One night, when it was dark, he got on to the roof of the court house. He found the ventilating duct, and decided where to put the cylinder.
Next morning, soon after the court sat at 11.15, he took his briefcase (with the cylinder in it) to court, waiting for the moment when he could slip up to the roof without anyone seeing him. But the moment never came.
He had been seen on the night before.The officers of the court had watched him go up to the roof.
So, in the morning they kept an eye on him and arrested him. They opened his briefcase and took out the cylinder. They charged him with stealing a bottle of nitrous oxide. He admitted it. They kept him in custody and reported the matter to the presiding Judge, a person without any sense of humour, Justice Melford Stevenson.
The judge had Ballog brought before him. It was a summary trial. The police inspector gave evidence. Ballog admitted it was all true.
He said he meant it as a joke, a practical joke. But the judge thought differently. He was not amused. To him this was no laughing matter. It was a very serious contempt of court. The judge sentenced him to prison for six months.
At hearing this sentence Ballog exploded. He told the judge: “You are a humourless automaton – why don’t you self-destruct”.
The wretched man was forcibly taken away to serve his sentence! He languished in jail for a week and wrote a pleading letter to the judge – but the humourless judge was not moved.
Ballog appealed and the matter came up before the Court of Appeal – fortunately for Ballog, before Lord Denning.
Denning was all sympathy for the poor wretch. He had already suffered in jail for seven days by then.
One can see how the great man’s mind worked – “there must be some way found to get this man out”, Denning said to himself, and only a Denning could find a way. And Denning found it.
This is what he said (in his judgment) – “Well, Ballog had merely prepared to commit contempt of court. He had not even attempted to commit it, because nothing was let into the ducts; mere preparation for committing contempt even with intent is not contempt”. And besides Ballog had apologised – “that is enough to purge his contempt, if contempt it was”.
The case ended. The judgment of the trial court was set aside.

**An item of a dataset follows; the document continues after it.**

"O -0.020 -0.085 -1.875", "O -0.128 -2.658 0.677", "O 2.547 -1.133 -1.089", "O -2.675 -1.952 -0.404", "H -1.388 0.292 1.302", "H -2.516 1.144 0.436", "H 0.548 3.188 -0.950", "H -1.019 -2.551 0.286", "H -1.262 2.203 -2.601", "H 2.455 1.399 2.076", "H 0.276 0.920 2.949", "H 1.962 -0.784 2.922", "H 1.553 2.145 -0.101", "H 0.240 -1.736 0.678", "H 0.823 -0.542 -1.696", "H 2.535 -2.096 -0.985", "H 2.016 -0.781 -0.311", "H -2.365 -1.023 -0.181", "H -2.650 -1.997 -1.371"], "the products' complex": ["N 3.413 -0.725 -0.024", "Si 1.720 -0.560 -0.053", "N 1.081 -0.954 1.671", "O 1.403 1.039 -0.137", "O -1.103 1.590 -0.323", "Si -1.752 3.063 -0.313", "O 0.947 -1.553 -1.003", "O -0.911 -0.082 -2.453", "O -1.292 -2.706 -0.202", "O -1.725 -0.394 1.340", "H 3.847 -1.641 -0.102", "H 4.002 -0.076 0.494", "H 0.057 -0.749 1.726", "H 1.204 -1.942 1.920", "H 0.420 1.311 -0.200", "H -2.290 3.471 -1.650", "H -2.896 3.184 0.645", "H -0.772 4.126 0.077", "H 1.544 -0.403 2.403", "H -1.076 0.585 -1.737", "H -0.228 -0.662 -2.037", "H -0.432 -2.301 -0.535", "H -1.850 -2.796 -0.988", "H -1.562 0.369 0.713", "H -1.749 -1.195 0.770"]}, "run_times": ["search by a learned potential (OrbMol-v2) plus a model of solvation (25 atoms): 711 s on 32 vCPUs (AMD EPYC).", "convergence of saddles, with the descents to their ends, by B3LYP-D4 in C-PCM water, in PySCF, 6 runs (25 atoms): 480 to 812 s each on 8 vCPUs (AMD EPYC).", "relaxation of the lowest candidates by B3LYP-D4 in C-PCM water, in PySCF, 4 runs (25 atoms): 266 to 335 s each on 8 vCPUs (AMD EPYC).", "vibrations by B3LYP-D4 in C-PCM water, in PySCF, 6 runs (14 to 25 atoms): 98 to 730 s each on 16 vCPUs (AMD EPYC, Intel Xeon).", "search by a learned potential (OrbMol-v2) plus a model of solvation, 3 runs (11 to 14 atoms): 59 to 298 s each on 16 vCPUs (AMD EPYC, Intel Xeon).", "relaxation of the lowest candidates by B3LYP-D4 in C-PCM water, in PySCF, 5 runs (3 to 14 atoms): 17 to 174 s each on 4 vCPUs (AMD EPYC).", "vibrations by B3LYP-D4 in C-PCM water, in PySCF, 4 runs (3 to 11 atoms): 7 to 155 s each on 4 vCPUs (AMD EPYC).", "search by a learned potential (OrbMol-v2) plus a model of solvation, 2 runs (3 to 6 atoms): 10 to 18 s each on 4 vCPUs (AMD EPYC).", "def2-TZVPD single points in PySCF, in four functionals in SMD water, and in ωB97M-V also in C-PCM and a vacuum, 10 runs (3 to 25 atoms): 18 to 677 s each on 4 vCPUs (AMD EPYC)."]}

As for the judge who sentenced Ballog, he was disposed off in a few short sharp sentences. This is what Denning wrote:
“The judge, acted with a firmness which became him. As it happened, he went wrong because he went too far. That is no reproach to him. It only shows the wisdom of having a Court of Appeal!”
Simply and most effectively put.
We in India were fortunate to have had another Judge like Denning – though his style of writing judgments was entirely different. But his heart like Denning’s was in the right place.
And like Lord Denning he was with us till age 100!
The Jolly George Verghese Case
Justice Krishan Iyer’s humanising influence on the law was first expressed in a case – of little apparent public importance.
But it is one of the judgments of his I like best: a case of a small time businessman of Kerala who went by the rollicking name of Jolly George Verghese (fancy having a name like Jolly George Verghese).
Let me tell you this story.
Like many others of his kind this individual was in debt and could not afford to pay his debts, even judgment debts. And so like many other hundreds of persons at the time (and many thousands before him) the poor fellow was marched off to the civil prison.
Rightly, courts in Kerala had said, relying on the provisions of Section 51 of the Code of Civil Procedure 1908 – one of the modes of execution of a money decree is imprisonment of the debtor in civil jail.
But Jolly George Verghese was more fortunate than his other debt ridden brethren.
He appealed to the Supreme Court of India.
And happily for him and for the law, the case came before a bench presided over by Justice Krishna Iyer.
The judgment is a treat. I advise all who are enthusiasts of the law and those interested in social justice to read it and absorb its meaning.
It is simply written – but not without fine literary flourishes.
Always a man (of vast and varied reading) Krishna Iyer in his judgment in the case first quotes Shakespeare (Merchant of Venice):
“Imprisonment is not to be ordered merely because, like Shylock the creditor says, I crave the law, the penalty and forfeit of my bond.”
The Judge then quotes from a book more ancient than Shakespeare, the Bible - the Old Testament:
“Mercy is reasonable in the time of affliction as clouds of rain in the time of drought.”
(What beautiful imagery)
When the case first came before him Krishna Iyer looked into the law and found that the enacted law gave him no choice but to uphold the judgment of the Kerala High Court. But then like the good Judge he was he looked elsewhere and he read the UN International Covenants. He found that they did not match with Section 51 of the CPC.
He found Article 11 of the International Covenant on Civil and Political Rights 1969 (ICCPR). One of the major United Nation’s covenants, India was a party to it, Article 11 of the ICCPR says:
“No one shall be imprisoned merely on the ground of inability to fulfill a contractual obligation.”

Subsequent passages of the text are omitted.